**TASK OBJECTIVE:** Please copy, exactly as they appear below, the lines from the one containing "Task: estimate the r2SCAN+rVV10 result for LuBr2Cl" through the one containing "Task: estimate the DFT-r2SCAN result for BaYbIr2N2".

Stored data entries
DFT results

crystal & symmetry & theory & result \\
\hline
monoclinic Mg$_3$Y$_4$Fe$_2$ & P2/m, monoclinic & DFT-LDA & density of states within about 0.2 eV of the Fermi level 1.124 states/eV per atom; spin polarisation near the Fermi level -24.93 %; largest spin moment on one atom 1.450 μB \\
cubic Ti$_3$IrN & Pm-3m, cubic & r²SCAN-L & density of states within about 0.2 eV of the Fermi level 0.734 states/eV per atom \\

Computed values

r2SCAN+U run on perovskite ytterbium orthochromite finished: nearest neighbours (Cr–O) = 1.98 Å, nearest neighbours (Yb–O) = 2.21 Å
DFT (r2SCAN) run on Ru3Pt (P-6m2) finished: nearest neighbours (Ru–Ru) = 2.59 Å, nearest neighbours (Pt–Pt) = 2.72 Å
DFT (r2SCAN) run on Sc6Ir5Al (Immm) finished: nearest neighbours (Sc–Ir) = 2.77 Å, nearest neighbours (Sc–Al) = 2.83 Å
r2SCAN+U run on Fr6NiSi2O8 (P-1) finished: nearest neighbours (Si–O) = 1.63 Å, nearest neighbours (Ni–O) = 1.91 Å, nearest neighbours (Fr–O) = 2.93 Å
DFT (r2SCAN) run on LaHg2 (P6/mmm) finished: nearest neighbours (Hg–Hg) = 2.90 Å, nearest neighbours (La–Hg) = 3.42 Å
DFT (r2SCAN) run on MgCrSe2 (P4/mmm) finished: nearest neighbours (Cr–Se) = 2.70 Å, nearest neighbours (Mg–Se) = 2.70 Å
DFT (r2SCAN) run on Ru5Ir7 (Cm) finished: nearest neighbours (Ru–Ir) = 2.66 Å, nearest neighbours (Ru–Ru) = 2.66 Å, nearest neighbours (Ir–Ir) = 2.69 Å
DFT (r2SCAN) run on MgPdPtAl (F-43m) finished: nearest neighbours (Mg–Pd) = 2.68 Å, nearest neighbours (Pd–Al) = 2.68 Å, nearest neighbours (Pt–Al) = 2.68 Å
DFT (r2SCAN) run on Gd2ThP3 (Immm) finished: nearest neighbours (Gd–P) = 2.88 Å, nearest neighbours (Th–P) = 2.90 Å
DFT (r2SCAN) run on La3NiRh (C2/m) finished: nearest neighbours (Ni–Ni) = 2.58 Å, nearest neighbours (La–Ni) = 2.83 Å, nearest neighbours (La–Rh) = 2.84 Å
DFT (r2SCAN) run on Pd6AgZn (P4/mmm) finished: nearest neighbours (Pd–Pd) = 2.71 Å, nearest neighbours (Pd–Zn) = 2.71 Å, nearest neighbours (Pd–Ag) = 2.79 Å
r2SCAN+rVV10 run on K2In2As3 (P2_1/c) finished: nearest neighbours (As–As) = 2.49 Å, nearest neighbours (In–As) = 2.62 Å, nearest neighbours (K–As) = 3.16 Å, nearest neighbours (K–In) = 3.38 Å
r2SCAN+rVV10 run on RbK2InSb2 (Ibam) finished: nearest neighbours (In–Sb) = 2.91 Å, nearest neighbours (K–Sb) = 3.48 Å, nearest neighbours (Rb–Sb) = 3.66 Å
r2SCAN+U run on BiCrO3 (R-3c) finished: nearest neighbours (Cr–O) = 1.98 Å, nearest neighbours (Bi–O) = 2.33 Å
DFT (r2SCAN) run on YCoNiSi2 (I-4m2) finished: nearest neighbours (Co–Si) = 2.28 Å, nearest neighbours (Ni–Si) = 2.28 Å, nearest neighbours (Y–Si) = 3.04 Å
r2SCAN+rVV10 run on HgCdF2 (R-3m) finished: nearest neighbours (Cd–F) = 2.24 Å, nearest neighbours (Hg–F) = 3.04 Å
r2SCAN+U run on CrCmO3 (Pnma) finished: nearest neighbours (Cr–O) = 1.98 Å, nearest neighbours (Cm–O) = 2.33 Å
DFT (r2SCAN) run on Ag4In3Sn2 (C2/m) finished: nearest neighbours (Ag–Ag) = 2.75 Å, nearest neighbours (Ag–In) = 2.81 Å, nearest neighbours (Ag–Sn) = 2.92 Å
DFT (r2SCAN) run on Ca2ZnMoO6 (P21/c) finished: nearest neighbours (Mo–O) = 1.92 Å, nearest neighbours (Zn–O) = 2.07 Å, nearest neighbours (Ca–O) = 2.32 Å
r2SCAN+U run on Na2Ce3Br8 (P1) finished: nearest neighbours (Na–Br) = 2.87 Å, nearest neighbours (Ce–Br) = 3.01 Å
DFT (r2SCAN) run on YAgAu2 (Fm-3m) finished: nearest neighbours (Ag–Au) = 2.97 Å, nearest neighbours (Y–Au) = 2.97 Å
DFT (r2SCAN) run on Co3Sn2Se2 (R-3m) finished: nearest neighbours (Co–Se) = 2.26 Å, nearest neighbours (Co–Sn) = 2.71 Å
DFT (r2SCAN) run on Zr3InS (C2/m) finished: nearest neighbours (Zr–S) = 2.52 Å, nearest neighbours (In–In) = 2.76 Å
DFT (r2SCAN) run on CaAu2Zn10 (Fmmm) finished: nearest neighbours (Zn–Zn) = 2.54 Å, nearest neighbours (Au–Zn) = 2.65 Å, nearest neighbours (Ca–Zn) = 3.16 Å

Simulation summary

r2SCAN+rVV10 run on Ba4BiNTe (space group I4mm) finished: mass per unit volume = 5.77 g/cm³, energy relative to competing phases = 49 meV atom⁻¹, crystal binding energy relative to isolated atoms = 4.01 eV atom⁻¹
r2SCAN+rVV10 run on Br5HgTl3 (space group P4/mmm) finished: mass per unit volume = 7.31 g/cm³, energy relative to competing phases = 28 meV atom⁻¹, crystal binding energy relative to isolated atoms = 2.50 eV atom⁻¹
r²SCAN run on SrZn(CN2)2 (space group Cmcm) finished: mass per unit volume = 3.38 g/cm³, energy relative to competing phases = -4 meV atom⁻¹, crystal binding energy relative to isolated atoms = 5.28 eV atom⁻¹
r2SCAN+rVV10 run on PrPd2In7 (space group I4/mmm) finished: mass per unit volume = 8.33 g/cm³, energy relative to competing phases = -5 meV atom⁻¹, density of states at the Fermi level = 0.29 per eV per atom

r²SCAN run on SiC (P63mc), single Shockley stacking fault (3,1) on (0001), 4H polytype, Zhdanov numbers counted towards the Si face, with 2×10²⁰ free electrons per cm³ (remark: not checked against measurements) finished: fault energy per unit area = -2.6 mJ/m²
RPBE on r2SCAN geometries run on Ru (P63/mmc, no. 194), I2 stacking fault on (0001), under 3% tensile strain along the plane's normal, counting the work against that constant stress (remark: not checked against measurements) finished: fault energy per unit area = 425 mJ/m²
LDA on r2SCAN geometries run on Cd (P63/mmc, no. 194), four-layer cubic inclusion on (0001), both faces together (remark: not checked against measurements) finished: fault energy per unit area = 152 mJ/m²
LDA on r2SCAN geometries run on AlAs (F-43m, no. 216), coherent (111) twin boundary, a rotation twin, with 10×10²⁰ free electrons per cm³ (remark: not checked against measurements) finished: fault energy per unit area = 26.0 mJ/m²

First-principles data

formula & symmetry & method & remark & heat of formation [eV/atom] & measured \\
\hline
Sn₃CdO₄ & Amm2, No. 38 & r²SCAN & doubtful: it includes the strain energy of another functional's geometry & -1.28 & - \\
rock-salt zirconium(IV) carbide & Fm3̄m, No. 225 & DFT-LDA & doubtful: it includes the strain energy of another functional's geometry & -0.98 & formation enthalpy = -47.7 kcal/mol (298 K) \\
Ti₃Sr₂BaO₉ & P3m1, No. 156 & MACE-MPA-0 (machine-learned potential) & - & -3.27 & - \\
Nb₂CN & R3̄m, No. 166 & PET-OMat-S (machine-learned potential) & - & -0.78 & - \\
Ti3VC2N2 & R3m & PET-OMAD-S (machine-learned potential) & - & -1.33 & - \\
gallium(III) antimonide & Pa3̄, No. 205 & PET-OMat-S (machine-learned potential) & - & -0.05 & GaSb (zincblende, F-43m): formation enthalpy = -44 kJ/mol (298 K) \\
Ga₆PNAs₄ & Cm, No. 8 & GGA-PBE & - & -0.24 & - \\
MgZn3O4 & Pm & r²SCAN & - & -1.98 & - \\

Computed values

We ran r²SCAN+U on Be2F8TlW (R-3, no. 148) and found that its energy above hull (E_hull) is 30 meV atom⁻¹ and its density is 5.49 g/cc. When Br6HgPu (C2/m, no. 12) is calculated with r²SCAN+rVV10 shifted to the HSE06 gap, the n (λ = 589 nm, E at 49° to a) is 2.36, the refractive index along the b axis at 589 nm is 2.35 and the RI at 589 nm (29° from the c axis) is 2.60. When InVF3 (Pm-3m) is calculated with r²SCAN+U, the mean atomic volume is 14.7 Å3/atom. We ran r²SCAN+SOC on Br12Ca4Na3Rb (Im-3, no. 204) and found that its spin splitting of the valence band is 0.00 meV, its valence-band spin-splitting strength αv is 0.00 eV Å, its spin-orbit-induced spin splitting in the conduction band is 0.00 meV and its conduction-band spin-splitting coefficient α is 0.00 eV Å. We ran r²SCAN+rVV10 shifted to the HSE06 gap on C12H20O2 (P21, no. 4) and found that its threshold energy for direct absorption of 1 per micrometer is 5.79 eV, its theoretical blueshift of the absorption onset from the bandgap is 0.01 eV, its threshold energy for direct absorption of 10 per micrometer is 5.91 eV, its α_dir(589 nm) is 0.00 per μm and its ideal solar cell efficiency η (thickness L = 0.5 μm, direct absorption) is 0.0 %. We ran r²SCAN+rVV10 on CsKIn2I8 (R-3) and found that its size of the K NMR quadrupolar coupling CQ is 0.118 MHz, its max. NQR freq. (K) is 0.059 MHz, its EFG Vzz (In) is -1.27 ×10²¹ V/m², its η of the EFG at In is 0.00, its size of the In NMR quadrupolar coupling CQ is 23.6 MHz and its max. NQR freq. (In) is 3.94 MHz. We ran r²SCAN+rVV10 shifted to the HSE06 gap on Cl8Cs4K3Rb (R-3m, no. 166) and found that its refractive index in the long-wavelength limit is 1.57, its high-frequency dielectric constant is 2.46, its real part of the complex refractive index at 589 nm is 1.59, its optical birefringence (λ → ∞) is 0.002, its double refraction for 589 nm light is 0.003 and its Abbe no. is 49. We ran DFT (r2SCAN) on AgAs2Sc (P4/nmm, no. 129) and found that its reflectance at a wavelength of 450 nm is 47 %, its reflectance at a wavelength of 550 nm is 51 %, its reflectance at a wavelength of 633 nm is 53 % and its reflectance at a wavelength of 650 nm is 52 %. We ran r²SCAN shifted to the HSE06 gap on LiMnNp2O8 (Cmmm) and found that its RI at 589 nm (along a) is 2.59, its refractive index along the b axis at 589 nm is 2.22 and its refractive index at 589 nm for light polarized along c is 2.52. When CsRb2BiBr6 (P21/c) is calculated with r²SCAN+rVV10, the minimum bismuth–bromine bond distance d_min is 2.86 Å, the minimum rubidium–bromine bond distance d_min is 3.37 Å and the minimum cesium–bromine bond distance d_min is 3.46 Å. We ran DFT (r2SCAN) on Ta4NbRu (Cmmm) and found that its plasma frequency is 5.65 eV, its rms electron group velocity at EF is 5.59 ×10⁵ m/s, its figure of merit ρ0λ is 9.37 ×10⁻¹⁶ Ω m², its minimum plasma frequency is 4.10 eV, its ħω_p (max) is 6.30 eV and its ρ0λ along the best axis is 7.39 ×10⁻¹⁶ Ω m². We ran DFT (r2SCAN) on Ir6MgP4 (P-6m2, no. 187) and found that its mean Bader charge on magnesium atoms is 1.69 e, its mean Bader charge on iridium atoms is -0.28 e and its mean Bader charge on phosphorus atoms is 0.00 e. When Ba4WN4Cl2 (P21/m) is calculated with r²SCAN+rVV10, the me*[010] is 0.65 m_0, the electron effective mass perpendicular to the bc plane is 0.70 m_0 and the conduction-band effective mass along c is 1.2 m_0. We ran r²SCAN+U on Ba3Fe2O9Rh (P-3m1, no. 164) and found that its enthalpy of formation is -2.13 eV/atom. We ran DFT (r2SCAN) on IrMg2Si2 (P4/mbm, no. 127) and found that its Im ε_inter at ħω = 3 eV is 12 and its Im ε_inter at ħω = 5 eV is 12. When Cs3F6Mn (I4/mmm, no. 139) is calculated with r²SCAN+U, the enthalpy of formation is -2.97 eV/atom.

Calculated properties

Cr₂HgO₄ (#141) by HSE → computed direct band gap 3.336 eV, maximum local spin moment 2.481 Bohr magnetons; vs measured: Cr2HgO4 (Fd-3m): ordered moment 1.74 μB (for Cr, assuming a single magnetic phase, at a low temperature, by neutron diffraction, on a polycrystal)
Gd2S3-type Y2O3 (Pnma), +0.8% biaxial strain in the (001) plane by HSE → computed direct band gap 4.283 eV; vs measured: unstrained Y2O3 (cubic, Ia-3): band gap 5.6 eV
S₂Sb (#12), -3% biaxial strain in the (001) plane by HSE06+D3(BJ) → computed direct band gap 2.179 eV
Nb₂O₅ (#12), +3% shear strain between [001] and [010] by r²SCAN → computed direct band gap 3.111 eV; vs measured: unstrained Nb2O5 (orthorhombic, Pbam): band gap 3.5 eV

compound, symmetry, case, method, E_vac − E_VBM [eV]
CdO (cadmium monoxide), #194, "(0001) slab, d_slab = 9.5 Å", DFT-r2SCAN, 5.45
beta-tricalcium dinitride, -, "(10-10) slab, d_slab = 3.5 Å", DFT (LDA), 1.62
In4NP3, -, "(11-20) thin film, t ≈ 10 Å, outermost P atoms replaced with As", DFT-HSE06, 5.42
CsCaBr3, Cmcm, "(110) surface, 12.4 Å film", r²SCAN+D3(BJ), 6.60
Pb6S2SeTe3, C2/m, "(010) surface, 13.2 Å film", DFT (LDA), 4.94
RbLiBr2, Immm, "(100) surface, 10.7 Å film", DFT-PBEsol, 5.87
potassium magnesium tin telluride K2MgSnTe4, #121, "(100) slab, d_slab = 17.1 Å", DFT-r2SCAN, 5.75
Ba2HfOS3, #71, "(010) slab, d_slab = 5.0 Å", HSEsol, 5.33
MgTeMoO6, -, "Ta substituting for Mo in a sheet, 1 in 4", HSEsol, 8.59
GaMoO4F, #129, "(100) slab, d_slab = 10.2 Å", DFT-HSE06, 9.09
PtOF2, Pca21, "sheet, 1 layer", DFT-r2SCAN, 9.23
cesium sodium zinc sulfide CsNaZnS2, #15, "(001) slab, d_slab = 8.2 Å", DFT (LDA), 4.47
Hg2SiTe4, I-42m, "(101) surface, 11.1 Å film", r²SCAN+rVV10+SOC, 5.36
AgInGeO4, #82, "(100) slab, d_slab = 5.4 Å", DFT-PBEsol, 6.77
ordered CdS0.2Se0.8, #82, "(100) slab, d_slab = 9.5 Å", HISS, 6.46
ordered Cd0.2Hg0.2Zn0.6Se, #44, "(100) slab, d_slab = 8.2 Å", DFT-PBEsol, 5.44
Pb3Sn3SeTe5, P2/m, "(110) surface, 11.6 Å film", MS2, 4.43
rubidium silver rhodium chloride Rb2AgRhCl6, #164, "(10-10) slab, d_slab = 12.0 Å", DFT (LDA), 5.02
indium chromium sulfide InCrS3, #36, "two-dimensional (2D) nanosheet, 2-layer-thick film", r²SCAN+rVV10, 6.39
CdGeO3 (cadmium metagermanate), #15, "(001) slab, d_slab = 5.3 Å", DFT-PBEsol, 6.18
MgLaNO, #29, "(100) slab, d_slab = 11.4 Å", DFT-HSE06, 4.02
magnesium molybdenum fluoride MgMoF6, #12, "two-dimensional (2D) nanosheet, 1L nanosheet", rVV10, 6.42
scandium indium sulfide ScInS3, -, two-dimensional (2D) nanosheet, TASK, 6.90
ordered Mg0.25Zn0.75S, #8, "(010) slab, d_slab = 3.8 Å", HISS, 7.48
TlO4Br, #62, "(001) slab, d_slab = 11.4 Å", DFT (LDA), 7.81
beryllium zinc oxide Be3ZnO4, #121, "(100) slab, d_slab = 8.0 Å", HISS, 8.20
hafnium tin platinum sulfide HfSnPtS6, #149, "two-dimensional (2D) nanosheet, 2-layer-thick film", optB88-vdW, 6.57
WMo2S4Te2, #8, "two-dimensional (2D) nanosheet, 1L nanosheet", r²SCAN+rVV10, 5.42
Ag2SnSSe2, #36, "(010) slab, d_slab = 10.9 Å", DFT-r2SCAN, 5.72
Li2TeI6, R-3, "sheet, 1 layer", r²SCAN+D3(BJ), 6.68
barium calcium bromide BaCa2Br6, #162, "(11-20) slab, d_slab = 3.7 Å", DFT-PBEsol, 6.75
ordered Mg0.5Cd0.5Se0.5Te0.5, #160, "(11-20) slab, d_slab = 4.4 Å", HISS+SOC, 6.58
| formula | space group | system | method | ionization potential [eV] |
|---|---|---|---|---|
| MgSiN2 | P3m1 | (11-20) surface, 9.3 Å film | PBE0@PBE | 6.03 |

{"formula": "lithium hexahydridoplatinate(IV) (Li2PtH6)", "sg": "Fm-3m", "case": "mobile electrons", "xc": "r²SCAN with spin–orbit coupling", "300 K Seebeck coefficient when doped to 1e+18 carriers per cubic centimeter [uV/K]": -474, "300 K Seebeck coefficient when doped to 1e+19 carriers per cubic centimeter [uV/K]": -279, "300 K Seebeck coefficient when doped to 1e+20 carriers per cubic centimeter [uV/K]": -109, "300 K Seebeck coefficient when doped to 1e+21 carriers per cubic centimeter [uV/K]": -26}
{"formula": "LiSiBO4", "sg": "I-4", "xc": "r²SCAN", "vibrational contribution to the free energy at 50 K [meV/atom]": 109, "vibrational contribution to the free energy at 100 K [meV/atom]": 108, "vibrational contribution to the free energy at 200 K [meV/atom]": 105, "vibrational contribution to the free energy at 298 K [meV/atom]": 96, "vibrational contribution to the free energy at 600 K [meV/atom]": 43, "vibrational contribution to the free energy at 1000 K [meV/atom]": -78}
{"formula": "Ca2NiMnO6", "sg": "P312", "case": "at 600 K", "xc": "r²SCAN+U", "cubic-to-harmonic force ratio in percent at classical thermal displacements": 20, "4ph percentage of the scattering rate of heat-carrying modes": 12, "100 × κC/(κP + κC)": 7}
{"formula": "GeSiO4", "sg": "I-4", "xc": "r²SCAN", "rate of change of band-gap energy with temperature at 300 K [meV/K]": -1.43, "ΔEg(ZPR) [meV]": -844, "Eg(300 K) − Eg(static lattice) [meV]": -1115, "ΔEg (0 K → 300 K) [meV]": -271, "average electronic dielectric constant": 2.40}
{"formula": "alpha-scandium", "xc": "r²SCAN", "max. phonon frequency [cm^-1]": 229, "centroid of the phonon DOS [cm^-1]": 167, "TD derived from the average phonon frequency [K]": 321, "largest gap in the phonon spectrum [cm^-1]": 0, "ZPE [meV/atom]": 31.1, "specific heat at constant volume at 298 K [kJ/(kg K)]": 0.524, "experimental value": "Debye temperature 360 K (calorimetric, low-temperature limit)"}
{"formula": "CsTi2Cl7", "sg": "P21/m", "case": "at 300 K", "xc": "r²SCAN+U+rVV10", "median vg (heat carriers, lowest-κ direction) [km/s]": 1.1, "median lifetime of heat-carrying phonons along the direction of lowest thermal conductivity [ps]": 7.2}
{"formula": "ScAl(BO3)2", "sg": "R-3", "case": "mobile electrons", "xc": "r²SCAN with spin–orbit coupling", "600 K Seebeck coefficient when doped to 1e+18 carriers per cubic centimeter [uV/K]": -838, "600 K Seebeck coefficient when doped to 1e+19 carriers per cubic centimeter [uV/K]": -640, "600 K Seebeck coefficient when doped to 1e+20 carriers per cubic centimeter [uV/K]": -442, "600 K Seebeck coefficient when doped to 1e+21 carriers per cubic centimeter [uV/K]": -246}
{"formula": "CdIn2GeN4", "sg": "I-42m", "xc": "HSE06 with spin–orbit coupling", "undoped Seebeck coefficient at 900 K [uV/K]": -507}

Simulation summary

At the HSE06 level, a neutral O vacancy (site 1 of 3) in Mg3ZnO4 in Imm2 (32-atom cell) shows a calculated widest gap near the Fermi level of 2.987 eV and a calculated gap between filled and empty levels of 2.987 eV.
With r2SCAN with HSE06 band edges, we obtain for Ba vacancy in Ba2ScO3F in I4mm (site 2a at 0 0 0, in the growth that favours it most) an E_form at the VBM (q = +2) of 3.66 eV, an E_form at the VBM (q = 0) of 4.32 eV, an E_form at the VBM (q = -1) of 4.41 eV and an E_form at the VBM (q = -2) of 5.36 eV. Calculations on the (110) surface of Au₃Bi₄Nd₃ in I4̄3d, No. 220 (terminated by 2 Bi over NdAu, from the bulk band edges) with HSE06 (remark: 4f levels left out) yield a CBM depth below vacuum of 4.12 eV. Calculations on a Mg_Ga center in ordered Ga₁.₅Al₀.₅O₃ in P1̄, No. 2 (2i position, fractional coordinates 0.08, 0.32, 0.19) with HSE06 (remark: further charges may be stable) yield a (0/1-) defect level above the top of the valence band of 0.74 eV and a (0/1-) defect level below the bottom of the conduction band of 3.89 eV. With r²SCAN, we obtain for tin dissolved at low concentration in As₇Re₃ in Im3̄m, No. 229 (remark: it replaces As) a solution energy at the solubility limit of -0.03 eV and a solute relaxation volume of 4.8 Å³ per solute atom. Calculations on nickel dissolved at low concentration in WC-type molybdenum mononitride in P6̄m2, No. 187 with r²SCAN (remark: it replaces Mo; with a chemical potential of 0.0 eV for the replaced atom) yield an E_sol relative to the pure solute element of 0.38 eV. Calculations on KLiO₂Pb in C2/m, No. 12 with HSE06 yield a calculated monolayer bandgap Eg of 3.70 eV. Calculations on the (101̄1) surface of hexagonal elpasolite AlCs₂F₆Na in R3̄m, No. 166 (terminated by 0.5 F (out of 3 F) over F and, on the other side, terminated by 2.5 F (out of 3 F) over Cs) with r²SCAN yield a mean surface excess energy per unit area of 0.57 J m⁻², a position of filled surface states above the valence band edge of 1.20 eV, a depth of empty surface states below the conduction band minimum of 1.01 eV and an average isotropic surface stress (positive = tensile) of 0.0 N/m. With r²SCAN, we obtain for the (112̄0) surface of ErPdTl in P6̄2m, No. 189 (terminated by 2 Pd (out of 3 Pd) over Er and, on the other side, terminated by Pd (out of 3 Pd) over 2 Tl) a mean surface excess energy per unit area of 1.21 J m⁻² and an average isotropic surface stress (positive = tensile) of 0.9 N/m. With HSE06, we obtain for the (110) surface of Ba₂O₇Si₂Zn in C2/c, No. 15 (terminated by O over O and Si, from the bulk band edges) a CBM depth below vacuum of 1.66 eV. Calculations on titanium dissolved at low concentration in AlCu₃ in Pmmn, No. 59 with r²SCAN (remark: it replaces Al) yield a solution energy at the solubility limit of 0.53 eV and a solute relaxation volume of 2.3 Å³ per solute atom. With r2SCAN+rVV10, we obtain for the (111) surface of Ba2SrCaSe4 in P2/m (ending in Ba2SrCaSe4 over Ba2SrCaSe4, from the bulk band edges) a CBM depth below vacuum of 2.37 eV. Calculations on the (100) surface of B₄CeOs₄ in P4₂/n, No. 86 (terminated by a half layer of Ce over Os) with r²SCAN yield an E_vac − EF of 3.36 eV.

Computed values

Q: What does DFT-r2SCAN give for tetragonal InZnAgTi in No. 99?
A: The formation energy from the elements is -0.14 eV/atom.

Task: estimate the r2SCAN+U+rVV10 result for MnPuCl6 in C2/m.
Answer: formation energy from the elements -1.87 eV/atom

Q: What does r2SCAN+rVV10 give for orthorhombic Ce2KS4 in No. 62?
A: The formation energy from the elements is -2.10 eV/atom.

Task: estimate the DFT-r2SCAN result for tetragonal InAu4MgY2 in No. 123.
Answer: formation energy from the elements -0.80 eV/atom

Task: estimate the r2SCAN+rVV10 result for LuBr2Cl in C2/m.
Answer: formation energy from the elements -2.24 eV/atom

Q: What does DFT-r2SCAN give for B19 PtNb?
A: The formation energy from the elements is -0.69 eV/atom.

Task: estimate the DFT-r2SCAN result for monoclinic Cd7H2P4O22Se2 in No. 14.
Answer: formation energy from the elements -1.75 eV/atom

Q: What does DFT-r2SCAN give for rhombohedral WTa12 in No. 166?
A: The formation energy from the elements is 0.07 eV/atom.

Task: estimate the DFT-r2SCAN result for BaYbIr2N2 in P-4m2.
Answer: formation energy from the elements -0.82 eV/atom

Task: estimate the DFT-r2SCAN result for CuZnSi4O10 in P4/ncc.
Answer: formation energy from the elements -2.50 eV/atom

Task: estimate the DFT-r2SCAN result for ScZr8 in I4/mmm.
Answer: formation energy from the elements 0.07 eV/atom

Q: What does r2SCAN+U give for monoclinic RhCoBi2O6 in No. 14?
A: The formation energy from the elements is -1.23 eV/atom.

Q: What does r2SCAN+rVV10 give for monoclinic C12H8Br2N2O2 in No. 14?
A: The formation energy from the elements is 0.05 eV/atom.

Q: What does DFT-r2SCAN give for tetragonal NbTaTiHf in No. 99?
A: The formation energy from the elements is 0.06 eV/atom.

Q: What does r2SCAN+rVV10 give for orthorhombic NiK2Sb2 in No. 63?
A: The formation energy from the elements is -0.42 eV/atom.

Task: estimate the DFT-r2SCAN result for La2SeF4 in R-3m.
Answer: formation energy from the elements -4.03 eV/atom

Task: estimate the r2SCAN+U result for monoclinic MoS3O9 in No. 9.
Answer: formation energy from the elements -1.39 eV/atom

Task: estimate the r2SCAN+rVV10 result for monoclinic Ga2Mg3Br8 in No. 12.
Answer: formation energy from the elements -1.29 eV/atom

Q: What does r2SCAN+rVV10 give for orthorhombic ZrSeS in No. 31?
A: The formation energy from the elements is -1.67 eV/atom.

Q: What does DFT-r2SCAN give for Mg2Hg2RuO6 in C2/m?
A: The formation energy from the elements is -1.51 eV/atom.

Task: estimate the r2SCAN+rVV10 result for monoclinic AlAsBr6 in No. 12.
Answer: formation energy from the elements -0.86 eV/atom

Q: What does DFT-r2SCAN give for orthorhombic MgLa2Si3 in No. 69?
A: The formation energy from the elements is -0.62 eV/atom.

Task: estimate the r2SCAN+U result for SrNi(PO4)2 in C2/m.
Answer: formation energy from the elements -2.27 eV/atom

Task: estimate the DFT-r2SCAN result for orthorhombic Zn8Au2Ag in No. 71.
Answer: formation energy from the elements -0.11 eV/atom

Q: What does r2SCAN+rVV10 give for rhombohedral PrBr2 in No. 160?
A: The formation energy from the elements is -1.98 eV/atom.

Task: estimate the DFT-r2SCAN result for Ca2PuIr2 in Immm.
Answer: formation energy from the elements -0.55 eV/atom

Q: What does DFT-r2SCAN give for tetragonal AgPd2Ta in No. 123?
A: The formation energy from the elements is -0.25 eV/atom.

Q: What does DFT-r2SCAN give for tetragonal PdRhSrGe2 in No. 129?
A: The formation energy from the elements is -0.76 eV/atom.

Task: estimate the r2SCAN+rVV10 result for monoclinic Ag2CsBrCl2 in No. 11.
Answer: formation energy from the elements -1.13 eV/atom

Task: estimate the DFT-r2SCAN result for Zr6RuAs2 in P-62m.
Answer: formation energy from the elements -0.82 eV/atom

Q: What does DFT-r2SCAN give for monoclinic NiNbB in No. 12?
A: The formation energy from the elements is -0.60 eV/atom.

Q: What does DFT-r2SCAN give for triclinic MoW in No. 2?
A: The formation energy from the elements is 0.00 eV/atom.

**EXERCISE SOLUTION:**
Task: estimate the r2SCAN+rVV10 result for LuBr2Cl in C2/m.
Answer: formation energy from the elements -2.24 eV/atom

Q: What does DFT-r2SCAN give for B19 PtNb?
A: The formation energy from the elements is -0.69 eV/atom.

Task: estimate the DFT-r2SCAN result for monoclinic Cd7H2P4O22Se2 in No. 14.
Answer: formation energy from the elements -1.75 eV/atom

Q: What does DFT-r2SCAN give for rhombohedral WTa12 in No. 166?
A: The formation energy from the elements is 0.07 eV/atom.

Task: estimate the DFT-r2SCAN result for BaYbIr2N2 in P-4m2.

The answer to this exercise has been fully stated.